Long time fans of artist Steve Dillon, who also worked with Way on "Wolverine Origins," will not be surprised to see his flair for gritty, emotional and realistic stories in "Thunderbolts." Way feels readers may be surprised, though, by his collaborator's knack for depicting the book's strange and more fantastic elements.
"I don't think Steve has really been asked since 'Preacher' to go really big and super heroic, and if you look back at his body of work, particularly the stuff he did in 'Warrior' and '2000 A.D.,' he can do the big, loud and jarringly dynamic stuff," Way remarked. "When you see his Hulk the character fills up the page and shows a wide range of emotions beyond just anger. With Venom, Tony Moore did a great job remaking Venom's costume and Steve's take on it is awesome. There are times when the symbiote is very much a different character or at least a separate character than Flash Thompson. And Steve is very good at showing you whether Flash or the symbiote is in charge at a particular moment.

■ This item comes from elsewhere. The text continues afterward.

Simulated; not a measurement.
{"formula": "Sc5Bi3N", "space_group": "P6_3/mcm", "property": "magnetic moments under pressure", "method": {"name": "r²SCAN, from cells of slightly less and more volume with the shape and atoms relaxed, at 0 K", "program": "dft", "known_error": "In our tests of r²SCAN on three strongly magnetic metals, the net moment's fall with pressure was within 12% of the measured one in two of them, but three times too small in YFe₂, and in 29 crystals whose d ln m/d ln V was 1 or more, another meta-GGA found no magnetic order in half, and typically differed by a factor of two in the rest."}, "notes": ["The values leave out spin–orbit coupling."], "caution": "The crystal's structure or ground state is in some doubt; see the notes after the results.", "values": {"log_moment_slope_with_log_volume": -1.47, "hydrostatic_bulk_modulus_GPa": 70.1}, "structure": {"cell": {"a": 8.617, "c": 5.969}, "sites": [["Sc", "4d", "1/3", "2/3", 0], ["Sc", "6g", 0.2023, 0, 0.25], ["Bi", "6g", 0.6026, 0, 0.25], ["N", "2b", 0, 0, 0]], "relaxed_in": "r²SCAN", "starting_structure": "a calculated one from the Alexandria database"}, "ground_state": {"method": "r²SCAN", "program": "dft", "energy_above_hull_meV_per_atom": 93, "magnetic_order": "antiferromagnetic", "kind_of_order_is_decided_in_this_method": false}, "notes_on_the_results": {"notes": ["With 2% less and more volume (steps of 0.02 in ln V), and the shape and atoms relaxed, in the same magnetic order, the pressure changes by +1.49 and −1.31 GPa, which is a bulk modulus of 70.1 GPa. Each 1% of volume changes a by 0.38% and c by 0.24%.", "The integral of the spin density's size, which is 0.06 μB per atom, changes by +2.44% when squeezed and by −3.46% when stretched, so d ln m/d ln V is −1.47.", "The remaining notes are on the crystal's structure and ground state.", "The magnetic order is undecided, since the lowest states are too close to rank with confidence. DFT often gives a metal weak moments that the real one lacks, so this one's may not be real."]}, "run_times": {"this_property": ["r²SCAN relaxation in a fixed cell, 7 runs (36 atoms, 180 k-points, spin-polarised): from 3.2 min (2 steps) to 8.6 min (3 steps) on 16 vCPUs (Intel Xeon), summing to 38 min."]}}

"If you're a fan of Steve's stuff this is going to remind you why you're a fan. And anyone who is not aware of Steve's work I think they're going to be very, very happy," Way continued. "Not only is Steve throwing off the restraints, we've been putting a lot of thought into the coloring of the book and how it's presented. It's really cool to see an action book that's so balls out. If there are any flaws in the storytelling I can guarantee that it's my fault."
In their initial arc Way and Dillon will establish the "Thunderbolts" status quo. The duo will then follow that up with a series of stories that establish the characters as both part of the larger Marvel Universe and as a group that's isolated and entirely on their own.
"At the close of the first story arc it becomes evident to them that they have done something catastrophic. Everyone else will start to find out what they've done in separate story arcs where they will have to acknowledge what the hell is going on, but in some cases there just won't be a play for them to make because the Thunderbolts deal directly with situations that don't have direct solutions," Way explained. "So as an unintended consequence of this course of action what emerges is a problem that seems utterly unsolvable, which means the Thunderbolts are wholly responsible and its up to them to solve it. No one gets out until it gets solved. That's the point where the whole volunteer aspect of the team goes out the window."
"Thunderbolts" #2 is in stores and available digitally December 19.